Sadly, there hasn't been a decent one since Sir Gustav Graves' Ice Palace in Die Another Day (2002). Time to bring back the evil subterranean HQ.
The weird sidekick
Every villain needs a homicidal associate to intimidate our hero. Oddjob, the sinister Japanese butler with the decapitating bowler hat in Goldfinger; Nick Nack, the pint-sized henchman in Golden Gun; Jaws, the 7ft metal-toothed giant in The Spy Who Loved Me – these were nasty people who existed only to end your life as painfully as possible. How about a hugely obese dominatrix (like Miss Trunchbull in Roald Dahl's Matilda) with Tasers in her foundation garments?
The fancy techno stuff
Twenty minutes into every James Bond movie until Die Another Day (2002), the MI6 armourer, Q, would introduce Bond to new gadgets: ballpoint grenade pens, talcum-powder bombs, a watch that became a buzzsaw... it was like a teasing preview of a later perilous incident. Casino Royale jettisoned the gadgets. We need them back.
The chase sequence
There must be a protracted, headlong, wholly implausible chase – on skis down a mountainside and a Lotus submarine in The Spy Who Loved Me, by speedboat in Moonraker, by turbojet (pursued by heat-seeking missile,) across an icy lake in The Living Daylights (the best one ever) and, er, running around on cranes and buildings in Casino Royale. Where will they chase 007 in Skyfall? Duh – through the sky, obviously.

PROBLEM STATEMENT:
Answer these from the passage on James Bond films:
(a) Whose Ice Palace appears in Die Another Day?
(b) What sort of hat does Oddjob have in Goldfinger?
(c) Which film's chase takes place by speedboat?

DATASET CONTENT:
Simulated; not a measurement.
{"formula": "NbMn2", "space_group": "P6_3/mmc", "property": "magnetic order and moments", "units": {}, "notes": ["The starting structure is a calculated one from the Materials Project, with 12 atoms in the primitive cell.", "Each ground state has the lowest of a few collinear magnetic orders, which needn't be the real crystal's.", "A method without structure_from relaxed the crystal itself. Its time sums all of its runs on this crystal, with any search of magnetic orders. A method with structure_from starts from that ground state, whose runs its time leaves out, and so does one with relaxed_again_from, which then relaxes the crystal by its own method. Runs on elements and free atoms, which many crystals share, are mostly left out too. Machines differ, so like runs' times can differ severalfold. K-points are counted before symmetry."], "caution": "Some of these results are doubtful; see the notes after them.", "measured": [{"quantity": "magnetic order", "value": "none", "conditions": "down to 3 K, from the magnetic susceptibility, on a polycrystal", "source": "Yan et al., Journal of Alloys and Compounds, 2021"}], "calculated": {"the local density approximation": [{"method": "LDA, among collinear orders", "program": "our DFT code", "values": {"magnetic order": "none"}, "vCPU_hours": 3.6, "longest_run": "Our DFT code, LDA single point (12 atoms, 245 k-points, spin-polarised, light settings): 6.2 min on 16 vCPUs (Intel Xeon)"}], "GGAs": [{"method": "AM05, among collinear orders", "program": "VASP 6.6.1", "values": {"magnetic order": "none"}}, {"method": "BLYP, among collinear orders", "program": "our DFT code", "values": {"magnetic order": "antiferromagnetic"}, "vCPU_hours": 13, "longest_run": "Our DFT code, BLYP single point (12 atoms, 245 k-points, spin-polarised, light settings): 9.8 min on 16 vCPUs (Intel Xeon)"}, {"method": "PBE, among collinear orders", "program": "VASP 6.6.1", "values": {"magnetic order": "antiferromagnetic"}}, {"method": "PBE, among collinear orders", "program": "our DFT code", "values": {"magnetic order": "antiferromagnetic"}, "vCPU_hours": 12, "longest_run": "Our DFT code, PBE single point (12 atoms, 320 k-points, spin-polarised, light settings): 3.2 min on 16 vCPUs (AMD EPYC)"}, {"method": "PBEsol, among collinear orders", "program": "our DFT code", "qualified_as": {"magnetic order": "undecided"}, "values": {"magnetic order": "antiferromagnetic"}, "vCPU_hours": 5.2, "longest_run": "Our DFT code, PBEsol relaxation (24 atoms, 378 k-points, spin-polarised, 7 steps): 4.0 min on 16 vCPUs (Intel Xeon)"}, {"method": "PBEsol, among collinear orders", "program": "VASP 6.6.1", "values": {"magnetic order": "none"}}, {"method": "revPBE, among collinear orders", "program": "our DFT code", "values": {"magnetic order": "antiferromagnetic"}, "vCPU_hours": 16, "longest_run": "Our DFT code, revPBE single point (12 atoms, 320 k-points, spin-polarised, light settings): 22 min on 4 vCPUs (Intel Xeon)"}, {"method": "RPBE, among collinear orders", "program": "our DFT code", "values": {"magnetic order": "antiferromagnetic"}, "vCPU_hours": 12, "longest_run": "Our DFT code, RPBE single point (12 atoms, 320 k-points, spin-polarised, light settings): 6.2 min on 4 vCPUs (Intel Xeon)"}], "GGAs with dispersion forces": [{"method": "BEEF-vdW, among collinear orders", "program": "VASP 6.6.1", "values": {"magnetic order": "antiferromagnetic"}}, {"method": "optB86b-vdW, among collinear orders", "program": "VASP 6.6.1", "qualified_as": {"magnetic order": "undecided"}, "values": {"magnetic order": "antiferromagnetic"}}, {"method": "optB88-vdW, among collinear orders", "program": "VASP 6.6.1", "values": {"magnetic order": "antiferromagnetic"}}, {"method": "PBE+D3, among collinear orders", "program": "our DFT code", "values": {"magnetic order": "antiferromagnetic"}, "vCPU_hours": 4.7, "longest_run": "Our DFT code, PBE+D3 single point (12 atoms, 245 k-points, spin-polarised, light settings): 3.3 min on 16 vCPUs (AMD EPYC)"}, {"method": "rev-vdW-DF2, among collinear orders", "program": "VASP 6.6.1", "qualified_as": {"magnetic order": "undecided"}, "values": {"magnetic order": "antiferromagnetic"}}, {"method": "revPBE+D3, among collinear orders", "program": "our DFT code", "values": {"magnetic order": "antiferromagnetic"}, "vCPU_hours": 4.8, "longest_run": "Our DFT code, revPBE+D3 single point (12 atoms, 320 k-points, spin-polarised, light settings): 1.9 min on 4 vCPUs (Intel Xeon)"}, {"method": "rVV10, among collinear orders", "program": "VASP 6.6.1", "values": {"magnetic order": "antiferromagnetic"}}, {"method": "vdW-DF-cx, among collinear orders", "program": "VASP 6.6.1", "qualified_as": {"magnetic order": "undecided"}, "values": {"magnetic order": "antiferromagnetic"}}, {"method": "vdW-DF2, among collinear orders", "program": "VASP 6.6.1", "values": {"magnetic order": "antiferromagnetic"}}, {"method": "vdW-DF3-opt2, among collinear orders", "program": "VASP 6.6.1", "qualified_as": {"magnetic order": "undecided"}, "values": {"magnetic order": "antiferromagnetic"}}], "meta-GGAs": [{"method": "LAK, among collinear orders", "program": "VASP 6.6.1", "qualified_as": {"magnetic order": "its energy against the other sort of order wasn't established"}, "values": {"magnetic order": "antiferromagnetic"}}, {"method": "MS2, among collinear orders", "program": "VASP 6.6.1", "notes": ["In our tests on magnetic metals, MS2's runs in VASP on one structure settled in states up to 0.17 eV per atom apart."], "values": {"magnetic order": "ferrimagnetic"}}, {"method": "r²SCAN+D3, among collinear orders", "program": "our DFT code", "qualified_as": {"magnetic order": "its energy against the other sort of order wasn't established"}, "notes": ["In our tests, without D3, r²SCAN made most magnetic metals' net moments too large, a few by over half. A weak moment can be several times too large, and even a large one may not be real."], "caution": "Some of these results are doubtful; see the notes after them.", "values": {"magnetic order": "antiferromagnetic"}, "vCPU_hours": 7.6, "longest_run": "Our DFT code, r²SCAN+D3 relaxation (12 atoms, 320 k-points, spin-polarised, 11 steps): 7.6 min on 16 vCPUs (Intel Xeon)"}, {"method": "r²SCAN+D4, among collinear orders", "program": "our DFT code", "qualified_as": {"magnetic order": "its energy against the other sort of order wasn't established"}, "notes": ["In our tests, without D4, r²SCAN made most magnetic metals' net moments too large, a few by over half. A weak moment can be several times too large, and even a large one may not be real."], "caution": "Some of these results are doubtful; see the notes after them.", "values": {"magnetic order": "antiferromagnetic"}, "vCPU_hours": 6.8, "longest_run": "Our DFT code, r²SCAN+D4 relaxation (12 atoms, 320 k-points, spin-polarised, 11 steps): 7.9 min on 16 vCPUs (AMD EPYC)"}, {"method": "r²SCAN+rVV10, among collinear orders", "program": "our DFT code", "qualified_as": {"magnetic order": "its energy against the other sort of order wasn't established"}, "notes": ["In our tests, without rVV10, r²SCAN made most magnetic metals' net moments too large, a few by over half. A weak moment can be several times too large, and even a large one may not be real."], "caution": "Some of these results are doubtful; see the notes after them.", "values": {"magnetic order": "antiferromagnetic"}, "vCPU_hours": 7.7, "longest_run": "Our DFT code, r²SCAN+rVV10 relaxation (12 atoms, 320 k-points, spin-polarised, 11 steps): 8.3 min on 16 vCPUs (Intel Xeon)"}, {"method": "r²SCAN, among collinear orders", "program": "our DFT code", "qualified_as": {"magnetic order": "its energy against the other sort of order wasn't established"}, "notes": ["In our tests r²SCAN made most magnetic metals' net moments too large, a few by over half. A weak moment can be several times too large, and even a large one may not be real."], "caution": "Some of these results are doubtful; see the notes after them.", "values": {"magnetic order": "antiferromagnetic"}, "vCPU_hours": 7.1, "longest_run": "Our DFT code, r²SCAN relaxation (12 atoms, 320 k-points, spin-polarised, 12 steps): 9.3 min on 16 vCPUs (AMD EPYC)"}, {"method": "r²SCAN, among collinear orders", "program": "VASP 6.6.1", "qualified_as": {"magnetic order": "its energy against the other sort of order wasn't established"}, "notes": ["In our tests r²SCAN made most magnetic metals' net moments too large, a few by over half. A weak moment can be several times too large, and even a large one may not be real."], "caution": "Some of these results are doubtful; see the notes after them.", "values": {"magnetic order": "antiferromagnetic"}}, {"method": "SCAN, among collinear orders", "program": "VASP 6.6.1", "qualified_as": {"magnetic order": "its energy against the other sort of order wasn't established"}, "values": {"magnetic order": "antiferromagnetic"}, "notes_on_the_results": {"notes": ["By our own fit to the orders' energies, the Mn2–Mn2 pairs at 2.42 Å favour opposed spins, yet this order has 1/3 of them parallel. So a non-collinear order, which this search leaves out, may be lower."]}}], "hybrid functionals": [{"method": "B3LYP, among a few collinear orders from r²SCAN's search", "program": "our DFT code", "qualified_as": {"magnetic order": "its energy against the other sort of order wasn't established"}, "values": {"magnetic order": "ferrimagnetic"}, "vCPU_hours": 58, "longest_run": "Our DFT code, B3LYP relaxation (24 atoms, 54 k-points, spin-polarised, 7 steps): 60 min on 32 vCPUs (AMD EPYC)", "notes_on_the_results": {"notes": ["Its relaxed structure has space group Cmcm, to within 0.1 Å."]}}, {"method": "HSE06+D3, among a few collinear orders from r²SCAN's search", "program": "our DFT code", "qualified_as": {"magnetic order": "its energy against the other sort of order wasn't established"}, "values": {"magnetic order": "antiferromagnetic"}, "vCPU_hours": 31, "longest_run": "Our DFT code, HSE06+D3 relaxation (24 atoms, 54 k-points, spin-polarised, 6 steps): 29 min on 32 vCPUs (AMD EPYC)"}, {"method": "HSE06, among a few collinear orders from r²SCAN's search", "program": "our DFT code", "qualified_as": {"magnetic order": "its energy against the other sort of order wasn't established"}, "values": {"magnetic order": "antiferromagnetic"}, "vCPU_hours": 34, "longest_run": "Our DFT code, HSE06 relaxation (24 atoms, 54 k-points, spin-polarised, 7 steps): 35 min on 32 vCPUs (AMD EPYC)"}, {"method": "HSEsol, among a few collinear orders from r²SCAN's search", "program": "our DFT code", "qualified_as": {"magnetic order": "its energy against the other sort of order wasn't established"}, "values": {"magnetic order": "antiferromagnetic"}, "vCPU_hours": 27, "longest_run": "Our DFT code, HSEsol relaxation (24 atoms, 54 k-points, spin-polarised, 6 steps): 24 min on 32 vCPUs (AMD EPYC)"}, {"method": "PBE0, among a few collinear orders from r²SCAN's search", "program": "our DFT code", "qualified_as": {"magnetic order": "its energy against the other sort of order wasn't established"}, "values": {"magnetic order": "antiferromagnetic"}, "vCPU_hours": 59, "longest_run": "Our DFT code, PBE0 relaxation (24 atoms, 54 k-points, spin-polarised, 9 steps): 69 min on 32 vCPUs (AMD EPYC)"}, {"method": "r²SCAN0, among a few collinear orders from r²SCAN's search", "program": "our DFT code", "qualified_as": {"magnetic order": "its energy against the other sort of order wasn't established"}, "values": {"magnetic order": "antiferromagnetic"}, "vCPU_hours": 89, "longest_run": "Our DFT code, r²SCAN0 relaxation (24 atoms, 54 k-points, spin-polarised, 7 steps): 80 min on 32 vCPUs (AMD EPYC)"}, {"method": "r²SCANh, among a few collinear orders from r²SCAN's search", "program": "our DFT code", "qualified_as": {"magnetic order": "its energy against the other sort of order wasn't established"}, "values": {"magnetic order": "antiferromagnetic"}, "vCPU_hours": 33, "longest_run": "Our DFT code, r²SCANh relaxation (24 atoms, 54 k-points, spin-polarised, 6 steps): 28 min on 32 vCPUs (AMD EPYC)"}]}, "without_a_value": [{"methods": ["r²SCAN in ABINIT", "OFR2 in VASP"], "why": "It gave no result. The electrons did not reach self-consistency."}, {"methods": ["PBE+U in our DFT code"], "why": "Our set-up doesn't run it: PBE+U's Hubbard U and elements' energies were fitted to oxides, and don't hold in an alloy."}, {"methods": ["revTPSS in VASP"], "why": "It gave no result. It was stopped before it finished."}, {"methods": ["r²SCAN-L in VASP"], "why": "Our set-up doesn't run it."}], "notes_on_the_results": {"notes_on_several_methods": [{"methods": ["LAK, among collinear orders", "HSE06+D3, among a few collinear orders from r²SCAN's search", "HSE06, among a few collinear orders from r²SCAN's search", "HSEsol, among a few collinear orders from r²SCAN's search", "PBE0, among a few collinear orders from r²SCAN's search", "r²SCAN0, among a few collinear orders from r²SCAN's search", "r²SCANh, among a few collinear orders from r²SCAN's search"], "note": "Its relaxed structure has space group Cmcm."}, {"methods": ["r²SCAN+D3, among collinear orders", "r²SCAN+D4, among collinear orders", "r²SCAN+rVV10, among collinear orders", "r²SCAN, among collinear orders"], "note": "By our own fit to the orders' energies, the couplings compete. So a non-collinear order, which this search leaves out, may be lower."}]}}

EXERCISE ANSWER:
(a) Sir Gustav Graves'
(b) A decapitating bowler hat
(c) Moonraker